You could set up a computer with just the 3Delight stand alone on it, on your network and dump the RIBs from Studio to it…and then run them on that machine, freeing up the machine with Studio on it. (But the same can be said for using any external renderer.)
Well, while this is the only computer I have on my network that I can use for rendering, I greatly appreciate you sharing that bit about the render speed difference.
And here are two done in Luxrender…top at two minutes, bottom at 4 minutes. I’m using a tweaked SPPM setting that I like a lot. As can be seen the Lux can stand to run a lot longer…and have the lighting tweaked.
This also sheds like on my PWtoon problem. Its a Studio Issue, because it renders as it should when I use 3Delight externally.
That’s interesting.
Since the stand alone is just recompiling the actual shader, I wonder if something in Studio is coming into play to either prevent a recompile or some scripting change/error is preventing it…if you wanted to play around, you could check the sdl for it in the RIB folder and compare it to the one in Studio (if you can find it…they can be hard to find, without doing a complete system search)

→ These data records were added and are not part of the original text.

Estimates, from a fitted model

For each compound: ML-estimated Debye temperature Θ_D [K]; ML-estimated bulk modulus K [GPa]; ML-estimated thermal conductivity k [W/mK]; ML-estimated melting point [K]; ML-estimated thermal expansion coefficient [10⁻⁶/K]
monoclinic Mg(ClO$_{3}$)$_{2}$ (#4) 314 20.8 2.39 520 37
NdNiC 311 131 10.1 1700 9
CeMo$_{2}$Sn$_{2}$C 282 128 9.8 1800 9
Bi$_{1.43}$Sb$_{0.57}$S$_{3}$ 194 34.3 0.73 960 17
K$_{2}$Ca$_{5}$Sb$_{3}$O$_{12}$F$_{3}$ 430 87 2.24 1900 14
Yb2Cd 151 31.2 22.8 980 21
BaY$_{2}$ 161 22.5 5.6 1200 14
Mo4.25Re0.75Si3 463 248 12.7 2300 7.9
tetragonal CaZr$_{2}$As$_{2}$ (#139) 312 83 12.4 2200 12
YbAuNi$_{4}$ 301 158 25.6 1600 13
SrAu$_{5}$As$_{3}$ 155 74 12.8 1000 18
MnNb$_{2}$Zn 351 162 16.0 1600 10
Ta2V3.61Si0.39 347 202 10.7 2200 7.7
Hf$_{0.9}$Ta$_{0.1}$ 192 105 14.4 2200 7.1
P$_{5}$Au$_{6}$ 189 83 6.7 950 12
Al4LaSi2Pd 408 95 19.4 1500 11
LaGa$_{2}$Pt 253 101 13.3 1500 13
Zn$_{2}$Cu$_{5}$O$_{6}$ 328 113 4.07 1400 8
Zr$_{3}$Os$_{7}$ 333 289 11.2 2800 6.4
Mg$_{3}$Cr$_{2}$I$_{18}$ 126 14.5 0.73 640 29
orthorhombic SbNiSe$_{3}$ (#62) 200 42.3 1.48 910 14
AsAuO4 201 24.2 7.0 770 17
Ca2Co6P5 469 123 26.6 1600 12
YOIn 264 78 21.3 1700 17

There are many applications where one would need to render non-physical (non-nature) light. This would include pretty much all movies as there is significantly more light in a movie scene than exists in nature. Which is why 3Delight has been used in all of the Harry Potter and X-Men movies.
Unbiased rendering, for the time being, is not useful in production.
Kendall
Holy Friggen CRAP!!! I just tried it for myself.
You could knock me over with a feather right now.
It renders raytraced transparent hair like its nothing!!!
Welcome to the club. Want to go faster? Take Windows out of the equation. 3DL under Linux just FLIES!
EDIT: If you don’t use the interactive viewer, the speed doubles over using the viewer. There’s an issue with the TCP communications between renderdl and the i-display, especially if one is using firewalls.
There are many applications where one would need to render non-physical (non-nature) light. This would include pretty much all movies as there is significantly more light in a movie scene than exists in nature. Which is why 3Delight has been used in all of the Harry Potter and X-Men movies.
Unbiased rendering, for the time being, is not useful in production.
Kendall
Definitely true.
Hey Alex!
Do we need to mention the extreme speed “some certain person” gets using the RiCurves?
There are many applications where one would need to render non-physical (non-nature) light. This would include pretty much all movies as there is significantly more light in a movie scene than exists in nature. Which is why 3Delight has been used in all of the Harry Potter and X-Men movies.
Unbiased rendering, for the time being, is not useful in production.
Kendall
Definitely true.
Hey Alex!
Do we need to mention the extreme speed “some certain person” gets using the RiCurves?
Kendall
No…
But under certain circumstances, I think it actually finishes rendering BEFORE you finish typing in the command to start it…:cheese:
Sometimes the disparity in the times isn’t so great, but most of the time the stand alone is considerably faster. I’m using the latest stand alone version and I think it is even faster than any of the earlier 10.x versions. I’d like to try a stand alone 10.62, but it isn’t out yet (or any other 10.6x version, for that matter), as it’s the same version in the latest Studio beta release.
It isn’t for everyone, that’s true. But it does give you access to utilize a machine’s full power. Boot into level 3. No GUI to get in the way, download the RIB/data, shut down the ethernet link, “nice” the 3delight render to ridiculous levels and watch ‘er go! For the few seconds she runs at anyway .
Set up a bash script and queue up a lot of renders at those speeds…
—example script to transfer 5 renders and render them and transfer back the results. can be done more efficiently.
#! /bin/bash
a = render1 render2 render3 render4 render5
for f in $a; do
scp -rp server:$f*; \
ifdown eth0; \
renderdl -q $f.rib; \
ifup eth0; \
scp render.tiff server:$f_collected/; \
done;
In that case, it would be cheaper to add more RAM given the current price for RAM than it would be to purchase the stand-alone 3Delight licenses. And the extra RAM would give more overall utility.
...that’s only a viable solution if you are working in 64 bit. In 32 bit you are stuck to 2G so being able to render outside of the Studio application is a real plus.
If you are still using a 32-bit derelict, then you’d be better off putting your money towards a machine made in the last five years.
This depends on what you’re trying to do. 32 bit machines make fine rendering boxes, and excellent NAS frames. Depending on the OS, they can make good 3D machines as well. There are a crap-ton (emphasis on crap) of 32bit DeLL machines running around. I even had a Rambus DeLL in for repair not too long ago.